Work request ▸ All of the data beneath this instruction is to be transcribed word for word.

Data listing ▸
------------------------------------
Q: What does r2SCAN give for TaSi3C2Ge2 in P-4m2?
A: The lattice constant a is 3.063 Å, the lattice constant c is 12.45 Å, the density is 6.179 g/cm³ and the mean distance to the nearest neighbour is 2.109 Å.

Q: What does r2SCAN give for tetragonal U₃Si in I4/mcm?
A: The lattice constant a is 5.953 Å, the lattice constant c is 8.543 Å, the density is 16.28 g/cm³, the mean distance to the nearest neighbour is 2.860 Å, the shortest distance from U to its first shell of neighbours is 2.821 Å and the longest distance from U to its first shell of neighbours is 3.188 Å.
Experiment gives it a = 6.029, c = 8.697 Å (U3Si type, body-centered tetragonal) and a density of 15.58 g/cm³ (ε, body-centred tetragonal, theoretical density).

Task: estimate the HSE06+D3 result for orthorhombic SiS2 in Ibam (-4.5% biaxial strain in the (010) plane).
Answer: lattice constant a 5.313 Å, lattice constant b 10.50 Å, lattice constant c 5.285 Å, density 2.076 g/cm³, mean distance to the nearest neighbour 2.110 Å and shortest distance from Si to its first shell of neighbours 2.110 Å
In experiments on SiS2 (Ibam), a = 5.564 Å (structure determination, on the paper's own axes). In experiments on unstrained SiS2 (orthorhombic, Ibam), the density is 2.04 g/cm³.

Task: estimate the r2SCAN result for tetragonal Al₁₁Ti₅ in P4mm (ε_[110] = +2.4%, uniaxial).
Answer: lattice constant a 3.947 Å, lattice constant c 16.32 Å, density 3.502 g/cm³, mean distance to the nearest neighbour 2.751 Å, shortest distance from Ti to its first shell of neighbours 2.739 Å and longest distance from Ti to its first shell of neighbours 2.932 Å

Calculated properties

formula, space group, system, method, remark, result
monoclinic Zn3SiGe2P6, "C2, #5", -, hybrid DFT (HSE06), -, hole effective mass (harmonic mean over directions) 0.252 m_e; Hill-averaged shear modulus G_H 54.85 GPa; VRH Young's modulus 135.9 GPa; mixing energy relative to ZnGeP2 and ZnSiP2 in the P-4m2 structure -0.553 meV per atom; Poisson's ratio (Hill) 0.238; polycrystalline longitudinal sound velocity 6.402 km s⁻¹
cubic V6PtGa, "Pm-3, #200", "neutral Pt vacancy defect, 32-atom cell, μ_i = μ_i(pure element)", hybrid DFT (HSE06), doubtful: it includes the strain energy of another functional's geometry, E_form 5.97 eV
monoclinic Cr5S8, "C2/m, #12", "neutral N at an interstitial site, 26-atom simulation cell", DFT (r2SCAN), not the ground state, highest spin moment of any atom 2.918 μ_B
hexagonal ScSe, "P-6m2, #187", "S replacing Se, on 1 of 18 sublattice sites", HSEsol, -, electronic DOS in a window of about ±0.4 eV centered on the Fermi energy 0.879 states/eV per atom
trigonal NaTl2CrCl6(11-20), "P-3m1, #164", film thickness 10.3 Å, DFT (r2SCAN), -, highest spin moment of any atom 2.821 μ_B
trigonal ordered Cs0.5Na0.5CdSb, "P-3m1, #164", -, MACE-MPA-0 (machine-learned potential), -, elastic stiffness coefficient c44 12.18 GPa; Poisson's ratio (Hill) 0.280; polycrystalline longitudinal sound velocity 2.780 km s⁻¹; isotropic aggregate V_S 1.537 km s⁻¹; Θ_D (elastic) 158.2 K
orthorhombic SrCaMnSe3, "Cmcm, #63", "Ag replacing Mn, on 1 of 6 sublattice sites", r2SCAN+rVV10, not the ground state, cell spin magnetic moment 24 μ_B; highest spin moment of any atom 4.271 μ_B
SnZnSeTe, -, "neutral Zn vacancy defect in a sheet, 36-atom cell, μ_i = μ_i(pure element)", PET-OMAD-S (machine-learned potential), -, E_form 1.23 eV
cubic ordered Mg0.5Zn0.5Ag, "Fm-3m, #225", -, BLYP, doubtful: it includes the strain energy of another functional's geometry, enthalpy of formation -0.13 eV atom⁻¹
rhombohedral CdCr2SnO6, "R3, #146", -, AK13, -, highest spin moment of any atom 2.976 μ_B
Sc5HfN4, -, "(100) thin film, ~13 Å thick, indexed on the ordered crystal's axes", DFT-PBEsol, -, calculated band gap 0.00 eV
trigonal Sc3Zn2Ga, "P-3m1, #164", "Zr replacing Sc (8-fold site), on 1 of 18 sublattice sites", DFT (r2SCAN), -, ΔE_sub 0.27 eV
------------------------------------
Answer to the exercise ▸
Q: What does r2SCAN give for TaSi3C2Ge2 in P-4m2?
A: The lattice constant a is 3.063 Å, the lattice constant c is 12.45 Å, the density is 6.179 g/cm³ and the mean distance to the nearest neighbour is 2.109 Å.

Q: What does r2SCAN give for tetragonal U₃Si in I4/mcm?
A: The lattice constant a is 5.953 Å, the lattice constant c is 8.543 Å, the density is 16.28 g/cm³, the mean distance to the nearest neighbour is 2.860 Å, the shortest distance from U to its first shell of neighbours is 2.821 Å and the longest distance from U to its first shell of neighbours is 3.188 Å.
Experiment gives it a = 6.029, c = 8.697 Å (U3Si type, body-centered tetragonal) and a density of 15.58 g/cm³ (ε, body-centred tetragonal, theoretical density).

Task: estimate the HSE06+D3 result for orthorhombic SiS2 in Ibam (-4.5% biaxial strain in the (010) plane).
Answer: lattice constant a 5.313 Å, lattice constant b 10.50 Å, lattice constant c 5.285 Å, density 2.076 g/cm³, mean distance to the nearest neighbour 2.110 Å and shortest distance from Si to its first shell of neighbours 2.110 Å
In experiments on SiS2 (Ibam), a = 5.564 Å (structure determination, on the paper's own axes). In experiments on unstrained SiS2 (orthorhombic, Ibam), the density is 2.04 g/cm³.

Task: estimate the r2SCAN result for tetragonal Al₁₁Ti₅ in P4mm (ε_[110] = +2.4%, uniaxial).
Answer: lattice constant a 3.947 Å, lattice constant c 16.32 Å, density 3.502 g/cm³, mean distance to the nearest neighbour 2.751 Å, shortest distance from Ti to its first shell of neighbours 2.739 Å and longest distance from Ti to its first shell of neighbours 2.932 Å

Calculated properties

formula, space group, system, method, remark, result
monoclinic Zn3SiGe2P6, "C2, #5", -, hybrid DFT (HSE06), -, hole effective mass (harmonic mean over directions) 0.252 m_e; Hill-averaged shear modulus G_H 54.85 GPa; VRH Young's modulus 135.9 GPa; mixing energy relative to ZnGeP2 and ZnSiP2 in the P-4m2 structure -0.553 meV per atom; Poisson's ratio (Hill) 0.238; polycrystalline longitudinal sound velocity 6.402 km s⁻¹
cubic V6PtGa, "Pm-3, #200", "neutral Pt vacancy defect, 32-atom cell, μ_i = μ_i(pure element)", hybrid DFT (HSE06), doubtful: it includes the strain energy of another functional's geometry, E_form 5.97 eV
monoclinic Cr5S8, "C2/m, #12", "neutral N at an interstitial site, 26-atom simulation cell", DFT (r2SCAN), not the ground state, highest spin moment of any atom 2.918 μ_B
hexagonal ScSe, "P-6m2, #187", "S replacing Se, on 1 of 18 sublattice sites", HSEsol, -, electronic DOS in a window of about ±0.4 eV centered on the Fermi energy 0.879 states/eV per atom
trigonal NaTl2CrCl6(11-20), "P-3m1, #164", film thickness 10.3 Å, DFT (r2SCAN), -, highest spin moment of any atom 2.821 μ_B
trigonal ordered Cs0.5Na0.5CdSb, "P-3m1, #164", -, MACE-MPA-0 (machine-learned potential), -, elastic stiffness coefficient c44 12.18 GPa; Poisson's ratio (Hill) 0.280; polycrystalline longitudinal sound velocity 2.780 km s⁻¹; isotropic aggregate V_S 1.537 km s⁻¹; Θ_D (elastic) 158.2 K
orthorhombic SrCaMnSe3, "Cmcm, #63", "Ag replacing Mn, on 1 of 6 sublattice sites", r2SCAN+rVV10, not the ground state, cell spin magnetic moment 24 μ_B; highest spin moment of any atom 4.271 μ_B
SnZnSeTe, -, "neutral Zn vacancy defect in a sheet, 36-atom cell, μ_i = μ_i(pure element)", PET-OMAD-S (machine-learned potential), -, E_form 1.23 eV
cubic ordered Mg0.5Zn0.5Ag, "Fm-3m, #225", -, BLYP, doubtful: it includes the strain energy of another functional's geometry, enthalpy of formation -0.13 eV atom⁻¹
rhombohedral CdCr2SnO6, "R3, #146", -, AK13, -, highest spin moment of any atom 2.976 μ_B
Sc5HfN4, -, "(100) thin film, ~13 Å thick, indexed on the ordered crystal's axes", DFT-PBEsol, -, calculated band gap 0.00 eV
trigonal Sc3Zn2Ga, "P-3m1, #164", "Zr replacing Sc (8-fold site), on 1 of 18 sublattice sites", DFT (r2SCAN), -, ΔE_sub 0.27 eV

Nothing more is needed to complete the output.